Dava Carrell ? a Winfield quilter and charter member of the Walnut Valley Quilters Guild ? will be guest speaker for the guild’s monthly meeting. Visitors are invited to attend.

Two sessions are set for 1 p.m and 7 p.m. March 10 at the First United Methodist Church, 2448 Edgemont, in Arkansas City. Carrell will present a program on friendship quilts and scrapbag quilts and will share stories about the people involved in making them.

Dava Carrell lives in Winfield with her cat, Zip. She has four children and 17 grandchildren. Carrell began quilting in 1976 after having been a custom seamstress prior to that. Her beginning as a quilter came when she took a class taught by Dot Brinkman, a fellow WVQG member, and Suzanne Brown.

In 1981 Carrell became one of 53 quilters in the United States to receive qualification at that time as a National Quilting Association Certified Teacher.

To become certified, she first had to become an experienced teacher. She then had to write out in detail everything she teaches in her beginning quilt classes.

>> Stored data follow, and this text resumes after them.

G0W0+BSE predicts that orthorhombic seleninyl fluoride (SeOF₂) (Pca2₁) (at 8 GPa) has a binding energy Eb of the lowest-energy direct exciton of 0.815 eV and a refractive index at λ = 589 nm from the Bethe–Salpeter equation of 1.925. PBEsol gives cubic ZnPd₃ (Pm3̄m) (-0.75% biaxial strain in the (001) plane) a computed bandgap of 0.00 eV. GW (G0W0 from PBEsol) predicts that InGaBP3 (P3m1) (-2% uniaxial strain along [0001]) has a computed minimum direct band gap of 0.661 eV. PBEsol predicts that tetragonal NiFe₂Mn (I4/mmm) (+1% biaxial strain in the (001) plane) (remark: doubtful) has a total magnetic moment per atom of 0.50 Bohr magnetons per atom. PET-MAD-S 1.6+D3(BJ) (machine-learned potential) gives zinc-blende GaN (F-43m) a κl,avg (300 K) of 234.0 W/m·K and a κl,avg (300 K, no isotope scattering) of 333.5 W/m·K. In the lab, GaN (wurtzite, P63mc) shows a thermal conductivity of 2.3 W/(cm K) (298 K). PET-OMat-S (machine-learned potential) predicts that cubic GaAuYLi (F4̄3m) has a lowest zone-center optical phonon frequency (negative if imaginary) of 75.34 cm⁻¹. HSE06 predicts that trigonal NbHfN₂ (P3̄m1) (2 + 2 superlattice) has a DOS within ~0.4 eV of EF of 0.169 states/eV per atom. HSE06 predicts that PdSiTe (F-43m) (on the lattice of PdGeTe) has a DOS within ~0.2 eV of EF of 0.114 states/eV per atom.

First-principles data

With DFT (r2SCAN), we obtain for a neutral native As interstitial (As_i) in rhombohedral Ga2Al2BAs5 (R3m, #160) (40 atoms per supercell) a maximum atomic displacement in the host lattice of 0.758 Å.
Calculations on a neutral Au-on-Sn antisite (site 3 of 3) in Ni2Au3CuSn6 (P-3m1) (36-atom cell) with SOGGA yield an electronic DOS in a window of about ±0.4 eV centered on the Fermi energy of 0.408 states/eV per atom.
crystal; space group; case; method; remark; result; measured
Li2SrSiO4 (lithium strontium orthosilicate); I-42m; -; DFT (PBEsol); -; "lowest zone-center optical phonon frequency (negative if imaginary) 187.9 cm-1; mean phonon thermal conductivity κ_ph at a temperature of 300 K 5.278 W/mK; in-plane (⊥ c) lattice thermal conductivity at room temperature 5.781 W/mK; c-axis κ_lat at room temperature 4.272 W/mK; isotropic average of the lattice thermal conductivity tensor at room temperature in the absence of isotopic disorder 5.327 W/mK"; -
N2 Se1 Zr2; P6_3/mmc; biaxially strained by +1% in the (0001) plane; DFT (r2SCAN); without LO-TO splitting; highest optical phonon frequency at Γ 656 cm-1; -
Al1 Ni2; Fd-3m; -; DFT-LDA; -; DOS near E_F (about ±0.2 eV) 1.147 states/eV per atom; -
A15 Mo3Sn; -; biaxially strained by +1.6% in the (110) plane; vdW-DF-cx; -; "DOS near E_F (about ±0.2 eV) 0.615 states/eV per atom; elastic strain energy 9.599 meV/atom; avg. in-plane stress (+ = tension) 5.990 GPa"; -
Ga1 Si1 Ti1; Cmcm; -; DFT (PBEsol); -; calculated band gap E_g 0.00 eV; -
Se4 Sn2 Ta1 Te2; C2/m; biaxially strained by -0.5% in the (001) plane; MS-B86bl; -; DOS near E_F (about ±0.2 eV) 0.479 states/eV per atom; -
BeO (beryllium monoxide); I4/m; biaxially strained by +1.5% in the (001) plane; Tersoff (force field); -; mean atomic volume 9.5 A^3/atom; unstrained BeO (P63mc): volume 6.90 Å³/atom (diffraction)
Bi1 La1 O2 Te1; I4mm; fixed LaYO2Te cell; hybrid DFT (HSE06); -; calculated direct band gap 2.016 eV; -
First-principles data

1. monoclinic Mg3InSb5Se6S6 in Cm, (101)-oriented surface: r2SCAN surface energy γ 0.18 J/m^2
2. tetragonal MgRhIn in P4_2/mmc, (112)-oriented surface: r2SCAN surface energy γ 1.22 J/m^2
3. orthorhombic ScIn2S4 in Cmmm: anisotropic Eliashberg theory in r2SCAN anisotropic Eliashberg T_c (r2SCAN, with any spin-orbit correction) 0.1 K
4. tetragonal yttrium oxide iodide in P4/nmm: r2SCAN+rVV10 crystallographic density D_x 5.44 g/cm³, signed distance to the hull of all other phases (positive above) -121 meV/atom, energy of cohesion 5.93 eV per atom
5. monoclinic YSbO4 in P2/c: r2SCAN atomic volume 12.6 A^3/atom
6. orthorhombic WIr2 in Cmcm: r2SCAN crystallographic density D_x 21.50 g/cm³, signed distance to the hull of all other phases (positive above) 60 meV/atom, energy of cohesion 7.71 eV per atom, DOS at the Fermi level 0.54 per eV per atom
7. ZrNb9 in P4/m, (130) surface: r2SCAN surface energy γ 2.27 J/m^2
8. monoclinic LiGaTi2O6 in C2/m: r2SCAN high-frequency dielectric constant ε_∞ 4.43, frequency of the lowest-lying optic mode at the zone centre -124 cm-1, max. Gamma-point phonon frequency (incl. LO/TO splitting) 739 cm-1
9. orthorhombic Mg4GeSi in Cmmm: r2SCAN E_form -0.06 eV per atom
10. cubic BAs in F-43m, temperature: 300: r2SCAN+rVV10 maximum directional lattice thermal conductivity at 300 K from the Boltzmann transport equation with r2SCAN 1426.45 W/(m·K), isotopically pure average lattice thermal conductivity at 300 K (r2SCAN, BTE) 1673.23 W/(m·K), four-phonon contribution to the total scattering rate of heat-carrying phonons at 300 K (dispersion-corrected r2SCAN) 24 %, mean free path above which phonons carry half of the heat at 300 K (Boltzmann transport, r²SCAN) 1286.4 nm, r2SCAN phonon thermal conductivity in the a direction at 300 K from Boltzmann transport theory 1426.45 W/(m·K), lattice thermal conductivity along the b axis at 300 K (BTE, r2SCAN) 1426.45 W/(m·K); vs experiment: thermal conductivity = 1140 W/(m K) (zincblende)
11. GdIn3O6 in Ia-3: r2SCAN crystallographic density D_x 7.19 g/cm³, signed distance to the hull of all other phases (positive above) 58 meV/atom, energy of cohesion 5.09 eV per atom
12. hexagonal Cs3KHf2O6 in P6_3/mcm: r2SCAN E_form -2.57 eV per atom
13. cubic Li16Cu32GaGe3Si12 in Im-3m: r2SCAN E_form -0.20 eV per atom
14. MgWO4 in P-1: r2SCAN+U bulk modulus B_0 122 GPa; vs experiment: MgWO4 (wolframite, P2/c): bulk modulus = 160 GPa (powder, high-pressure x-ray diffraction)
15. SrSiO3 in P-1: r2SCAN shear modulus 36 GPa, elastic modulus 93 GPa
16. trigonal NaSc2PS2 in P-3m1: r2SCAN+rVV10 crystallographic density D_x 2.95 g/cm³, signed distance to the hull of all other phases (positive above) 10 meV/atom, energy of cohesion 5.13 eV per atom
DFT results

Compound  Symmetry  System  Method  Remark  Result
tetragonal GaPt₄Sc₅  P4/mmm  (110) surface, 9.3 Å film  vdW-DF-C09  doubtful: it includes the strain energy of another functional's geometry  E_surf 1.63 J m⁻²
hexagonal Sn₃Sc₁₀Sb₃  P6̄2m  neutral Sb vacancy, 32-atom cell  r²SCAN  -  average outward breathing displacement of the defect's nearest neighbours -0.011 Å; maximum displacement of a host atom from its unrelaxed position 0.099 Å
rhombohedral MoNa₃O₃F₃  R3  -  r²SCAN  -  calculated largest E_g near the Fermi energy 4.433 eV; calculated highest occupied to lowest unoccupied eigenvalue gap 4.433 eV
hexagonal tripotassium phosphide  P6₃/mmc  -  SevenNet-0 (machine-learned potential)  -  volume per atom 35.7 Å^3/atom
tetragonal CdFrP  P4/nmm  (100) surface, 9.0 Å film  GGA-PBEsol  -  E_vac − E_VBM 3.00 eV
W2SiGe3  Amm2  -  TASK  -  D(E) averaged from about 0.4 eV below to about 0.4 eV above E_F 0.292 states/eV per atom
orthorhombic B₄AlSb₃As₂  Imm2  -  BEEF-vdW  -  ΔH_f 0.32 eV atom⁻¹
tetragonal NiHfY  P4/nmm  (101) surface, 14.6 Å film  r2SCAN+rVV10  -  workfunction 2.90 eV
cubic Ni₅Mo  F4̄3m  W replacing Mo, 1 in 4  r²SCAN  -  unit cell dimension a 6.468 Å; average distance from the impurity site to the 16 nearest atoms 2.704 Å; ΔV_atom/V_atom -0.101 %
tetragonal Zn₂CuTa  P4mm  -  r²SCAN  -  D(E) averaged from about 0.4 eV below to about 0.4 eV above E_F 0.383 states/eV per atom
monoclinic tungstyl chloride  Cc  two-dimensional structure, 3 layers  HSE12s  -  CBM effective mass 0.47 m0
rhombohedral BiInTe₂  R3m  (112̄0) surface, 8.8 Å film  GGA-PBEsol  -  conduction band minimum below the vacuum level 3.86 eV
cubic SrBa₄B₃N₆  Im3̄m  K replacing Ba, 1 in 8  HSE  -  D(E) averaged from about 0.4 eV below to about 0.4 eV above E_F 0.297 states/eV per atom
monoclinic Ag₃Au₂  C2/m  neutral B interstitial, 30-atom cell  SG4  -  D(E) averaged from about 0.4 eV below to about 0.4 eV above E_F 0.288 states/eV per atom
monoclinic Al₄Ag₂La₃  C2/m  (110) surface, 8.5 Å film  vdW-DF-C09  -  workfunction 2.95 eV
tetragonal AgBa₅  P4/mmm  (110) surface, 5.9 Å film  r²SCAN  -  D(E) averaged from about 0.2 eV below to about 0.2 eV above E_F 1.295 states/eV per atom
tetragonal Ga₄Au₃IrLa₂  P4̄m2  neutral Ga vacancy (site 1 of 3), 30-atom cell  r²SCAN  -  D(E) averaged from about 0.4 eV below to about 0.4 eV above E_F 0.551 states/eV per atom
rhombohedral ordered ScTe₀.₅S₀.₅  R3m  neutral Te vacancy, 28-atom cell, from the pure elements  LDA  doubtful: it includes the strain energy of another functional's geometry  formation enthalpy 3.93 eV
trigonal ordered Sr₀.₅Ca₀.₅Si₂  P3̄m1  Sc replacing Ca, 1 in 4  LAK  -  substitution energy 0.59 eV
Al6AsSb5  Cm  neutral As-on-Al antisite (site 5 of 6), 48-atom cell, from the pure elements  r²SCAN  -  formation enthalpy 1.76 eV
monoclinic Bi₂Gd₂S₃O₃  Cm  -  PBEsol+SOC  -  max. atomic spin moment m_s 6.728 μB; maximum on-site orbital magnetic moment (absolute value) 0.020 μB
La3YPt8  Cm  -  TM  doubtful: the average over energy may be far from the value at the Fermi level itself, and can even change the other way  D(E) averaged from about 0.4 eV below to about 0.4 eV above E_F 0.508 states/eV per atom
RuIr8  I4/mmm  -  SevenNet-0 (machine-learned potential)  -  volume per atom 14.5 Å^3/atom
tetragonal NbK₂FrO₄  I4̄2m  -  GGA-PBEsol  -  C33 33.07 GPa; C44 10.73 GPa; Hill-averaged Poisson ratio 0.352; aggregate compressional wave velocity V_P 3.234 km/s; transverse elastic wave velocity in the polycrystal 1.546 km/s; elastic Debye temperature θ_D 186.1 K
Simulation summary

| Formula | Space group | Functional | Result |
|---|---|---|---|
| VNiAl2 | P4/mmm | r²SCAN | first-neighbor distance r(Ni–Al) 2.60 Å; first-neighbor distance r(V–Al) 2.60 Å |
| Zn3In2O6 | P1 | r²SCAN | m*_DOS (electrons) 0.20 m_0; Nc at 300 K 2.2e+18 per cm³; energy separation to the next conduction band 1.35 eV; hole effective mass 2.1 m_0; density-of-states mass md* for holes 3.9 m_0; VB effective density of states at 300 K 1.9e+20 per cm³ |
Calculated properties

r²SCAN+rVV10 run on C32H30Cu2N6O6 (space group P-1) finished: mean atomic volume = 9 A^3/atom
r²SCAN run on HoMo3B7 (space group Pnma) finished: mean atomic volume = 10 A^3/atom [measured: volume 9.96 Å³/atom (diffraction)]
r²SCAN+U run on Cu2Mn3Ti(PO4)6 (space group P1) finished: mean atomic volume = 12 A^3/atom
r²SCAN+rVV10 run on MnTa2Se6 (space group C2/m) finished: mean atomic volume = 22 A^3/atom
r²SCAN+rVV10 run on C18H20N4O4 (space group P1) finished: mean atomic volume = 9 A^3/atom [measured: volume 9.30 Å³/atom (100 K, diffraction)]
r²SCAN run on HoNi4Au (space group F-43m) finished: mean atomic volume = 14 A^3/atom
r²SCAN+rVV10 run on Y2BiAs (space group P63/mmc) finished: mean atomic volume = 28 A^3/atom
r²SCAN run on TiNiP2 (space group P4/nmm) finished: mean atomic volume = 13 A^3/atom
r²SCAN run on Pt4CuZn (space group P4/mmm) finished: mean atomic volume = 14 A^3/atom
r²SCAN run on Ba2Zn3Al5 (space group P-4m2) finished: mean atomic volume = 23 A^3/atom
r²SCAN+rVV10 run on PuI4 (space group P-1) finished: mean atomic volume = 41 A^3/atom
r²SCAN run on Ca3Ag4Ge4 (space group Immm) finished: mean atomic volume = 21 A^3/atom
r²SCAN run on Pd3BiAs (space group Immm) finished: mean atomic volume = 19 A^3/atom
r²SCAN run on Zr4TiRu5 (space group P4/mmm) finished: mean atomic volume = 17 A^3/atom
r²SCAN+U+rVV10 run on KFe2PdCl8 (space group C2/m) finished: mean atomic volume = 26 A^3/atom
r²SCAN+U run on Tb5V2O12 (space group P-1) finished: mean atomic volume = 13 A^3/atom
Computed values

orthorhombic K<sub>2</sub>SnHfSe<sub>4</sub> in No. 65, 62% unlike-species pairs, P2/m ordering by DFT (PBEsol) -> ΔE relative to the P2/m ordered structure (46% unlike pairs) 260.2 meV/atom
BaSr2MgTe4 in Cmmm, P2/m order with 62% unlike pairs by hybrid DFT (HSE06) -> ΔE relative to the P2/m ordered structure (46% unlike pairs) -39.01 meV/atom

Simulation summary

crystal, space group, system, functional, V/N [Å³/atom], lab value
CsCuI3, P63/mmc, -, MACE-MPA-0 (machine-learned potential), 39.8, -
Ge2BiSbS5, "Cm, monoclinic", -1.5% uniaxial strain along [001], PBEsol, 22.9, -
K4Cl3Br, "Pmmm, orthorhombic", +1.2% biaxial strain in the (010) plane, LDA, 25.6, -
LiCH3S3, "Pna21, orthorhombic", -, r2SCAN+D4, 18.4, -
m-hafnium(IV) oxide, -, -, SevenNet-0 (machine-learned potential), 11.6, volume = 11.53 Å³/atom (diffraction)
Mg2ZnO3, "P-3m1, trigonal", -1.6% uniaxial strain along [0001], r²SCAN, 9.3, -
Ga2SeS, "P-6m2, hexagonal", -, vdW-DF-C09, 23.1, -
InGaAlN3, P3m1, -2.25% biaxial strain in the (0001) plane, PBE, 12.3, -
NiAgCu2, "P-3m1, trigonal", -, LDA, 12.1, -
NaLaTi2Se6, "Amm2, orthorhombic", -, MACE-MPA-0 (machine-learned potential), 25.5, -
Mg4SSeTe2, P3m1, -, r²SCAN, 28.8, -
Li4Cl3Br, "C2/m, monoclinic", -, PBEsol, 17.1, -
titanium orthosilicate, "P2, monoclinic", +3.6% biaxial strain in the (001) plane, MACE-MPA-0 (machine-learned potential), 17.1, -
h-boron nitride, -, -1.2% biaxial strain in the (0001) plane, LDA, 8.5, unstrained BN (P63/mmc): volume = 9.04 Å³/atom (diffraction)
GaAlNSb, "Pm, monoclinic", -, PBE, 18.8, -
GaAl4As5, "Imm2, orthorhombic", -, PET-MAD-S 1.6+D3(BJ) (machine-learned potential), 22.6, -
InAlNSb, "Cm, monoclinic", -, PET-MAD-S 1.6 (machine-learned potential), 20.1, -
3C-SiC, F-43m, -, PET-OMAD-S (machine-learned potential), 10.3, volume = 10.35 Å³/atom (diffraction)
BaMgC2O6, "R-3c, rhombohedral", at 16 GPa, PET-OMAD-S (machine-learned potential), 10.3, BaMgC2O6 (R32) at ambient pressure: volume = 12.21 Å³/atom (diffraction)
FeB-type TiSi, Pnma, at 2.5 GPa, PBEsol, 14.3, -
Li2EuNdSi3, "Cmcm, orthorhombic", -, PBE+U, 20.7, -
mercury(II) sulfide, "Cmcm, orthorhombic", -, rev-vdW-DF2, 22.3, HgS (F-43m): volume = 25.05 Å³/atom (diffraction)
CuAsF4, "R-3m, rhombohedral", -, PBE, 12.7, -
zinc monosulfide, "P63mc, hexagonal", -2% biaxial strain in the (0001) plane, PBEsol, 18.7, "unstrained ZnS (16-layer polytype, P63mc): volume = 19.78 Å³/atom (diffraction)"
Simulation summary

According to r2SCAN+SOC, stannite-type Cu₂GeHgS₄ (remark: doubtful: it includes the strain energy of another functional's geometry) has a formation energy per atom of -0.40 eV/atom.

Computed values

TiSn2NbSe8 [P3m1] | r2SCAN+D3(BJ) | B0 36 GPa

First-principles data

Task: estimate the r2SCAN result for MgSc3Mn2 (space group P4/mmm) (remark: doubtful: it relaxed to a cell whose proportions differ from the given one's by over 8%).
Answer: lowest optical phonon at the zone centre (negative if imaginary) 104.7 cm⁻¹

Task: estimate the PBEsol result for inverse spinel SnMg2O4 (space group Imma, #74).
Answer: lowest optical phonon at the zone centre (negative if imaginary) 116.6 cm⁻¹, mean electronic relative permittivity 3.538 and long-wavelength refractive index (mean over directions) 1.881

Q: What does PBEsol give for CdSr2O3 (space group I4/mmm, #139)?
A: The mean electronic relative permittivity is 4.807 and the long-wavelength refractive index (mean over directions) is 2.192.

Q: What does PET-OMat-S (machine-learned potential) give for NaMoTl2F6 (space group Fm-3m) (remark: without LO-TO splitting)?
A: The highest zone-center phonon is 493 cm⁻¹.

Q: What does BLYP+D3(BJ) give for Bi2CaO6 (space group P-31m, #162) (-0.5% biaxial strain in the (0001) plane) (remark: doubtful: it relaxed to a cell whose proportions differ from the given one's by over 8%)?
A: The energy relative to the unstrained cell is 0.438 meV/atom and the mean in-plane stress, positive in tension is -0.942 GPa.

Task: estimate the PBEsol result for YNi2Al3 (space group P6/mmm) (remark: without LO-TO splitting).
Answer: highest zone-center phonon 495 cm⁻¹

Q: What does HISS give for Cd2MgS2Te (space group P3m1, #156) (at 1.5 GPa)?
A: The lowest optical phonon at the zone centre (negative if imaginary) is 34.28 cm⁻¹.

Experiment gives CdO (Fm-3m) a volume of 12.95 Å³/atom (diffraction).
Q: What does TM give for B1 CdO?
A: The volume is 13.2 Å³ per atom.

Calculated properties

Nb$_4$FeC$_3$ [P6$_3$/mmc] by PBE -> atomic volume 12.6 Å³ per atom
Sr$_2$LaNbO$_6$ [P4/mmm] by r2SCAN -> atomic volume 16.1 Å³ per atom
ordered Sc$_{0.5}$In$_{0.5}$N [P3m1] by r2SCAN -> atomic volume 12.0 Å³ per atom
KYAg$_8$ [C2/m] by PET-OMAD-S (machine-learned potential) -> atomic volume 21.0 Å³ per atom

Crystal; Case; Theory; Distance between the tin and silicon atoms [Å]; Sn–Cl distance (center to ligand) [Å]; Cl–Sn–Cl interatomic angle [deg]; Smallest Cl–Sn–Si valence angle [deg]; Maximum Cl–Sn–Si valence angle [deg]
gaseous Sn(SiMe3)Cl3⁺; doublet, cation of: trichloro(trimethylsilyl)tin; ωB97X-D3(BJ); 2.809; 2.265; 114; 104; 105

Simulation summary

Task: estimate the r2SCAN meta-GGA result for GeRuO₃ (space group Pmn2₁, #31).
Answer: density 7.22 g/cm³, energy above competing phases 93 meV/atom, cohesive energy 5.10 eV/atom and states at Fermi level 0.23 per eV per atom

Q: What does r2SCAN meta-GGA give for SrTiC (space group P4/nmm, #129)?
A: The density is 3.66 g/cm³, the energy above competing phases is 424 meV/atom, the cohesive energy is 4.93 eV/atom and the states at Fermi level is 0.47 per eV per atom.

Q: What does r2SCAN+rVV10 give for GeSi₂Te₅ (space group P2₁/c, #14)?
A: The density is 4.87 g/cm³, the energy above competing phases is 15 meV/atom and the cohesive energy is 3.34 eV/atom.

Task: estimate the r2SCAN meta-GGA result for GdGaO₂ (space group Pmmn, #59).
Answer: density 5.83 g/cm³, energy above competing phases 182 meV/atom, cohesive energy 5.74 eV/atom and states at Fermi level 0.10 per eV per atom

Q: What does r2SCAN meta-GGA give for AlGe₂N₃ (space group Pnma, #62)?
A: The density is 4.74 g/cm³, the energy above competing phases is 191 meV/atom and the cohesive energy is 4.73 eV/atom.

Task: estimate the r2SCAN meta-GGA result for MnGa (space group P2₁, #4).
Answer: density 6.95 g/cm³, cohesive energy 3.17 eV/atom and states at Fermi level 0.544 per eV per atom

Task: estimate the r2SCAN+U result for Pt₂CrTiO₆ (space group Pm, #6).
Answer: density 8.98 g/cm³, energy above competing phases 43 meV/atom and states at Fermi level 0.11 per eV per atom

Task: estimate the r2SCAN+rVV10 result for ZrNbMoS₅ (space group Cm, #8).
Answer: density 4.89 g/cm³, energy above competing phases 19 meV/atom and cohesive energy 5.64 eV/atom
First-principles data

Within r2SCAN meta-GGA, an O atom (bonded to 1 In, 1 Ga and 1 Zn; 3.83 Å from the defect) at an O vacancy holding one H (charge -1; as H on metal; the missing O was bonded to 2 In, 1 Ga and 1 Zn; nearest metals Zn at 1.8 Å, In at 1.8 Å, Ga at 1.9 Å, In at 2.7 Å and Ga at 3.3 Å) in amorphous InGaZnO4 (cooled at 270 K/ps) (remark: not checked against measurements; a learned potential made the glass; it may ionize in a larger cell; metals trap two of the electrons, and in HSE06 such forms are almost never as stable as charge +1; includes a lasting rearrangement of the glass; without the cell's charged background, about 0.2 eV higher per unit of positive charge; with the core hole its sign may differ) is found to have an initial-state O 1s binding-energy shift (relative to its element's mean in the defect-free film) of -0.42 eV and an initial-state O 1s binding-energy shift (relative to the same atom without the defect) of -0.36 eV.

Calculated properties

Calculations on rocksalt tin monophosphide in #225 with DFT (r2SCAN) yield a mean atomic volume of 21.4 Å^3/atom.

Calculations on Al₂CS in #122 with DFT (r2SCAN) yield a κ_L along a at 300 K (BTE, r2SCAN) of 62.20 W/m-K, a lattice thermal cond. κ_latt ∥ b (T = 300 K, r2SCAN, Boltzmann eq.) of 62.20 W/m-K, a κ_ph ∥ c (300 K, BTE, r2SCAN) of 69.46 W/m-K, a mean free path above which phonons carry half of the heat at 300 K (Boltzmann transport, r²SCAN) of 129.7 nm, an isotopically pure average lattice thermal conductivity at 300 K (r2SCAN, BTE) of 65.80 W/m-K and a four-phonon contribution to the total scattering rate of heat-carrying phonons at 300 K (BTE, r2SCAN) of 5.3 %.

With DFT (r2SCAN), we obtain for Ag₃CrO₄ in #5 (remark: the magnetic order is undecided) a highest magnetic moment on any atom of 0.76 Bohr magnetons and a spontaneous magnetization of 0.10 T.

Calculations on NaPb2LaSe4 in Imma (temperature: 600, bands: hse06, carriers: holes, doping: 19) with perturbation theory (r²SCAN) yield an electronic dielectric constant supplied to AMSET of 9.8.

With DFT (r2SCAN), we obtain for Al₂F₁₂Sn₃ in #164 a mean atomic volume of 13.6 Å^3/atom.

Calculations on O₆SiTa₃ in #148 with r²SCANh yield a computed electronic band gap of 1.65 eV.

Calculations on SeTe₅ in #15 with DFT (r2SCAN) yield a B_0 of 11 GPa.

Calculations on Cs6CdTl6Pb6 in R-3 with DFT (r2SCAN) yield a B_0 of 14 GPa.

{"compound": "rhombohedral Pb₆SnS₇", "space_group": "R3̄m", "system": "external pressure of 4.5 GPa", "method": "DFT (PBE)", "remark": "doubtful: the gap is so narrow that the bands may be crossed or inverted", "calculated smallest direct gap [eV]": 0.044}
{"compound": "tetragonal Sc₂O₂Se", "space_group": "I4/mmm", "method": "HSEsol", "calculated smallest direct gap [eV]": 3.113}
{"compound": "tetragonal Ca₂SnGeF₈", "space_group": "P4mm", "method": "PBE0@PBE", "calculated smallest direct gap [eV]": 5.564}
{"compound": "orthorhombic RbLiTa₂O₆", "space_group": "Pmm2", "system": "+2% uniaxial deformation along [100]", "method": "DFT (PBEsol)", "calculated smallest direct gap [eV]": 2.171}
Task: estimate the r²SCAN result for HfNb3 (space group P2/m).
Answer: density of states within about 0.2 eV of the Fermi level 1.291 states/eV per atom

Task: estimate the vdW-DF-C09 result for monoclinic Zn2GaAl3O8 (space group Cm) (-2% strain applied along the [001] axis) (remark: doubtful).
Answer: hole mass (harmonic mean over directions) 1.516 m_e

She then took her teaching aids and actually taught the National Quilting Association board members how to hand quilt. After instructing them, answering many of their questions, and showing them some of her original quilting work, she was awarded the certification.

Carrell currently also belongs to MOKA (Missouri, Oklahoma, Kansas & Arkansas Quilt Study Group), National Quilting Association, National Quilting Association of Certified Teachers, Kansas Quilters Organization, Prairie Quilt Guild, Country Rose Quilt Guild, and Pioneer Area Quilter’s Guild.

She had been a judge at the Kansas State Fair on 5 separate occasions and has lectured for County Extension groups in Kansas, guilds in Canada, and for colleges, guilds and state quilt organizations in Kansas, Oklahoma, and Missouri.

Carrell will offer an all day workshop Saturday in Winfield. Guild members in the workshop will create a quilt that Carrell has named Charity Quilt–a scrappy quilt which she designed. When she teaches, Carrell tries to “instill in her students a deeper appreciation of the art of quilting and a true love for quilt-making”.

She has taught extensively for the last 30 years in county extension groups in Kansas and quilts shops as well as in quilt guilds, high schools, colleges, and state quilt organizations in Kansas and the surrounding states as well as Canada.